Hacker News new | ask | show | jobs
by matt_langston 1182 days ago
I wonder why that parameter is called "h"? Hmmm ...

Why not just say the word "hysteresis" and bring some magnets to class for show-and-tell to help your students develop an intuition for the "h" parameter in RNNs.

4 comments

Like jimsimmons said below, I believe it traditionally refers to 'hidden'. which was in vogue at the time for both feedforward nets and RNNs as well as any other other neural networks in the 90's or so and on. This trend actually continued for a while and I learned it in one of Hintons' main online classes which was made somewhere between 2012-2015 or so IIRC (though I opted to switch to reading and trying to implement raw papers instead as my brain works intuitively strangely, on the whole).

You can think of it as everything the RNN knows about what you're doing and a thing that evolves from place to place as you go. Because it is iterated on itself as a map, it abides by some very interesting properties that let it represent some very difficult functions, though actually attaining a representation of those functions is rather difficult indeed in my experience from what I've seen.

There are one or two rather successful projects trying to keep RNNs both alive and competitive with transformers. I think they do very well on the whole, though the transformers seem to have slightly improved parameter efficiency, generally speaking.

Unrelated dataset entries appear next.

Simulation summary

crystal  symmetry  case  functional  remark  result  measured
hexagonal mercuric selenide  P6<sub>3</sub>/mmc  -  GGA-PBEsol  -  formation energy per atom -0.09 eV/atom  HgSe (cubic, F-43m): formation enthalpy -59 kJ/mol
rock-salt aluminium nitride  -  ε_[001] = +1.5%, uniaxial  HSE  -  D<sub>calc</sub> 4.128 g/cm3; average distance from each atom to its closest neighbor 2.007 Å; smallest first-neighbour distance of aluminum 2.007 Å; longest Al–X distance (X = first-shell neighbor) 2.046 Å; mean strain normal to the load axis -0.401 %  unstrained AlN (hexagonal, P63mc): density 3.28 g/cm³
monoclinic BaSiTe<sub>3</sub>  C2/m  -  GGA-PBEsol  -  computed VBM–CBM gap 0.60 eV  -
Ba2SrCaSe3S  P1  -  TPSSh  doubtful: it includes the strain energy of another functional's geometry  energy relative to the ordered Pm structure 2.385 meV per atom  -
orthorhombic Al<sub>3</sub>Co<sub>3</sub>TaTi  Pmm2  -  HSE  -  computed VBM–CBM gap 0.00 eV  -
monoclinic Mo<sub>3</sub>Ti<sub>4</sub>  Cm  -  GGA-PBEsol  -  formation energy per atom -0.10 eV/atom  -
TaMo2WTe8  Imm2  -  rVV10  -  D<sub>calc</sub> 8.021 g/cm3; average distance from each atom to its closest neighbor 2.774 Å; a-axis lattice constant 3.649 Å; lattice parameter b 28.37 Å; unit cell dimension c 6.309 Å; mean distance d<sub>avg</sub> of the 6 nearest atoms from the Mo site 2.772 Å  -
monoclinic Ni<sub>2</sub>SnV  P2<sub>1</sub>/m  -  BEEF-vdW  -  density of states within about 0.2 eV of the Fermi energy 0.731 states/eV per atom  -
tetragonal Nb<sub>8</sub>Tl  I4/mmm  -  r2SCAN+SOC  -  density of states within about 0.2 eV of the Fermi energy 0.989 states/eV per atom  -
monoclinic FeHOSe  Pm  -3% (010) biaxial strain, out-of-plane dimension fixed  PET-OMat-S (machine-learned potential)  doubtful: it relaxed to a cell whose proportions differ from the given one's by over 8%  E<sub>strain</sub> 4.752 meV per atom; average in-plane normal stress (+ tensile, − compressive) -1.836 GPa  -
ScHfTaO6  P-31c  -0.75% biaxial strain in the (0001) plane  PET-OMat-S (machine-learned potential)  -  cell volume per atom 12.3 Å³ per atom  -
monoclinic Al<sub>4</sub>Au<sub>3</sub>Mg<sub>2</sub>Sr<sub>2</sub>Zn  Cm  -  MS-B86bl  doubtful: it includes the strain energy of another functional's geometry  formation energy per atom -0.53 eV/atom  -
Calculated properties

| Formula | Space group | Case | Method | Formation energy [eV] |
|---|---|---|---|---|
| ScCo2In | P4/mmm | neutral Sc-on-In antisite, 32-atom cell, from the pure elements | r²SCAN | -0.51 |
| indium gallium aluminum phosphide (In$_{3}$GaAl$_{3}$P$_{7}$) | Cm, #8 | neutral P vacancy defect (Vac$_\text{P}$) (site 3 of 7), 42-site supercell, all Δμ = 0 relative to the elemental phases | SevenNet-0 (machine-learned potential) | 3.08 |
Calculated properties

Formula, System, Method, ²⁷Al nuclear quadrupole coupling constant (NQCC) [MHz], Voronoi spin population of the atom [electrons]
theta-Al₂O₃, "aluminum-site vacancy, charge -1, spin 1, on the Al site with 4 O at a mean 1.77 Å, about C2h symmetry, nucleus: Al with 6 O at 1.89 to 1.96 Å, part of the defect, 3.61 Å from the atom with the most spin", PBEsol on HSE06 geometries, 6.21, -0.001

r2SCAN predicts that CaInRh₂ (Fm3̄m, cubic) has an energy of formation of -0.48 eV per atom.
r2SCAN gives Ca₃Ni₄P₄ (Immm, orthorhombic) an energy of formation of -0.97 eV per atom.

I hope this helps you with your question, please do let me know if you have any other follow up questions on this topic/matter. (: (: :) :)

Hmm i read a tonne of RNN lit before 2020 and 'd never come across the term "hysteresis parameter" standing in for the hidden units. is it a recent trend? Google seem to suggest so
I didn't mention anything at all about a hysteresis parameter.
Hidden state?
hysteresis is also important to understand for working with radio networking.
And for analog electronics in general!
And for non linear forcing of plasmas… but it’s been many years since my phd
As defined by the lecturer herself, "h(t) = h(t-1)", the very definition of hysteresis.

My point is that the lecturer missed a golden opportunity to give her students a natural intuition of "h" that they can see, feel and touch and that will serve them well for their entire careers.

The only thing "hidden" about "h" is that hysteresis is hidden in plain site in her lecture - maybe the lecturer did not know herself.

Neural networks have an undeserved reputation for being mysterious, and maybe that is partly due to a lack of basic physics knowledge.

> As defined by the lecturer herself, "h(t) = h(t-1)", the very definition of hysteresis.

How is that a definition of hysteresis?

Hysteresis is when state is a function of previous state, not identical to previous state.

It's just simplified pseudoscope using the lecturer's own notation from her slides to make my point.

The following is the lecturer's full TeX form if that helps:

h(t) = \tanh \left(h(t-1) W_{\text{hh}}^T+x(t) W_{\text{hx}}^T\right)

However, I don't want our readers to get distracted by line noise; h(t) = h(t - 1) makes my point.

Back in the day, having taken some kind of statistical signal processing course would have been common before getting into neural networks. That would likely have covered a lot of intuitions.